Sports Illustrated layoffs underline the loss of great magazine writing in general

On Feb. 11, the Super Bowl was over. But not so very long ago, it would not have been over until Sports Illustrated said it was.

American sports fans waited at their mailboxes each week for an explanation of what they had seen with their own eyes. In today’s parlance, Sports Illustrated offered closure. It was the dessert, the amen after the hymn.

On Dec. 31, 1967, the temperature in Green Bay — before anyone had heard of wind chill or this “the temperature feels like” nonsense — was 13 below. From SI, we learned the Cowboys quarterback Don Meredith sliced a hole in his jersey so he could nestle his throwing hand next to his belly to keep it warm, and how the Green Bay Packers deked the great Dallas defense to score the winning play.

“The temperature probably will be 100° higher January 14 when Green Bay meets Oakland in Miami's Super Orange Bowl,” the magazine wrote. “But, thawing out in the dressing room, Bob Skoronski, the big tackle whose face was marked and bloody, expressed a sentiment held by most of his teammates. ‘This game,’ he said wearily, ‘was our mark of distinction.’ A distinction so painfully won on the tundra of Green Bay will not melt easily under the warm Florida sun.”

Sports Illustrated, as we knew it, is dead now, the victim of a country that values a private-equity bottom line over art.

Hedge fund executives will argue that business is business, and no one is buying magazines. This is like selling off all your rods and reels and then complaining that no one is buying fish.

People will pay for talent. When Ken Norton broke the jaw on Muhammad Ali in 1973, Ali’s trainer Angelo Dundee speculated that his fighter must have been hit with his mouth open. “Always a logical assumption when it comes to Ali,” the magazine dryly noted.

Let’s see Artificial Intelligence write a line like that.

Sports Illustrated was not alone in the golden age of magazines. Grand writers like David Foster Wallace had this to say about cruise ships in Harper’s:

“I have heard upscale adult U.S. citizens ask the ship's Guest Relations Desk whether snorkeling necessitates getting wet, whether the trapshooting will be held outside, whether the crew sleeps on board, and what time the Midnight Buffet is. I now know the precise mixocological difference between a Slippery Nipple and a Fuzzy Navel. I have, in one week, been the object of over 1,500 professional smiles.”

Even seemingly blue-collar periodicals such as Car and Driver had brilliant writers who could make you care about cars even if you didn’t care about cars. Of the regrettably designed Chevrolet Monte Carlo, they acknowledged that it performed well enough but that “for every one person who drives it,10,000 have to look at it,” and no car’s performance could overcome that.

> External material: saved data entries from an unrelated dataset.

Relaxed point defects in ZnGa2TeS3 (P1)

Each is one defect in a periodic cell, named by the atoms that it adds and removes. Nearby atoms may have rearranged, and its site needn't be the most stable one. Unless it was free, the lattice is the bulk crystal's, which may come from another functional.

Zn in place of one S atom (Ga14S20Te7Zn8, charge +1, atomic moments summing to 0.6 μB), relaxed in r2SCAN:
49
Lattice="2.831 8.326 5.4417 -8.3772 2.6534 5.569 -0.2855 -5.3536 10.7281" pbc="T T T"
Ga -0.048 2.806 2.715
S -1.391 1.485 4.023
S 1.314 4.196 4.074
Ga -0.059 0.114 5.3
Zn -2.893 2.732 5.367
Ga 0.031 5.647 5.458
S 1.397 6.963 6.739
S -4.257 1.413 6.793
Te -1.363 -1.471 6.874
Te -6.751 3.948 7.042
Te -1.601 4.349 6.983
Ga -2.971 0.101 8.157
Ga -3.285 5.978 8.348
Zn -5.067 7.698 8.311
S 1.308 4.235 9.334
S -4.301 -1.327 9.409
S -1.599 1.486 9.379
S -7.174 1.392 9.495
S -4.216 4.155 9.548
S -1.494 6.976 9.535
S -4.112 9.617 9.607
Zn -0.316 -0.066 10.551
Ga -2.952 -2.64 10.72
Zn -5.785 -0.036 10.748
Zn -0.127 5.521 10.728
Ga -2.848 2.832 10.796
Zn -5.677 5.333 10.928
Ga -2.655 8.318 10.949
S -1.647 -1.283 12.047
S -7.201 -1.389 12.099
Te 1.382 1.326 12.091
S -1.438 4.133 12.097
S -7.198 4.154 12.239
Te -4.206 1.263 12.371
Te -4.084 6.766 12.452
Ga -5.926 -2.66 13.509
Ga -5.913 2.798 13.549
Ga -0.143 2.931 13.528
Ga -5.704 8.326 13.716
S -1.523 1.518 14.685
S -4.585 -1.333 14.75
S -7.197 1.385 14.8
S -4.503 4.19 14.779
S 1.17 4.324 14.776
Zn -2.799 3.101 15.77
Zn 2.498 2.947 16.131
Ga -5.67 0.245 16.174
Ga -5.631 5.638 16.165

The late and masterful P.J. O'Rourke, whose sentences would go on so long you could do a load of laundry before they finished up, was so good you would read each paragraph two, maybe three times, not wanting the story to end.

His rollicking coast-to-coast tour-de-force in a Ferrari remains a classic: “To be in control of our destinies — and there is no more profound feeling of control over one's destiny that I have ever experienced than to drive a Ferrari down a public road at 130 miles an hour. Only God can make a tree, but only man can drive by one that fast.”

These were the writers who shaped young wannabe writers such as myself — the seed corn of accessible prose. Now, they’re either gone, laid off or have accepted a corporate buyout when no amount of talent is, to a hedge fund manager, worth the cost of health insurance.

When Sports Illustrated dismissed its staff, to me it marked the end of a great era. All great eras must pass and this one did too. Sports stories today are all about statistics, spreadsheets and gambling lines, and certainly those stories can be interesting too.

Maybe this is how fans of the French Impressionists felt when their art was replaced by cubism, postmodernism and whatever that blue-splotch-on-a-red-background is supposed to be. If we’re looking for silver linings, at least bad art helps us appreciate the good.

The beauty of the modern era is that we can sit with our tablets and call up the magazine stories of the great masters without having to blow dust from the bound periodicals section of the city library.

Lamenting his diminished social status because of it, Wallace wrote that he was the only kid in his class who would jump in a cab and shout to the driver, “To the library! And step on it!”

That is how to react to good writing, and also how to live.

Tim Rowland is a Herald-Mail columnist.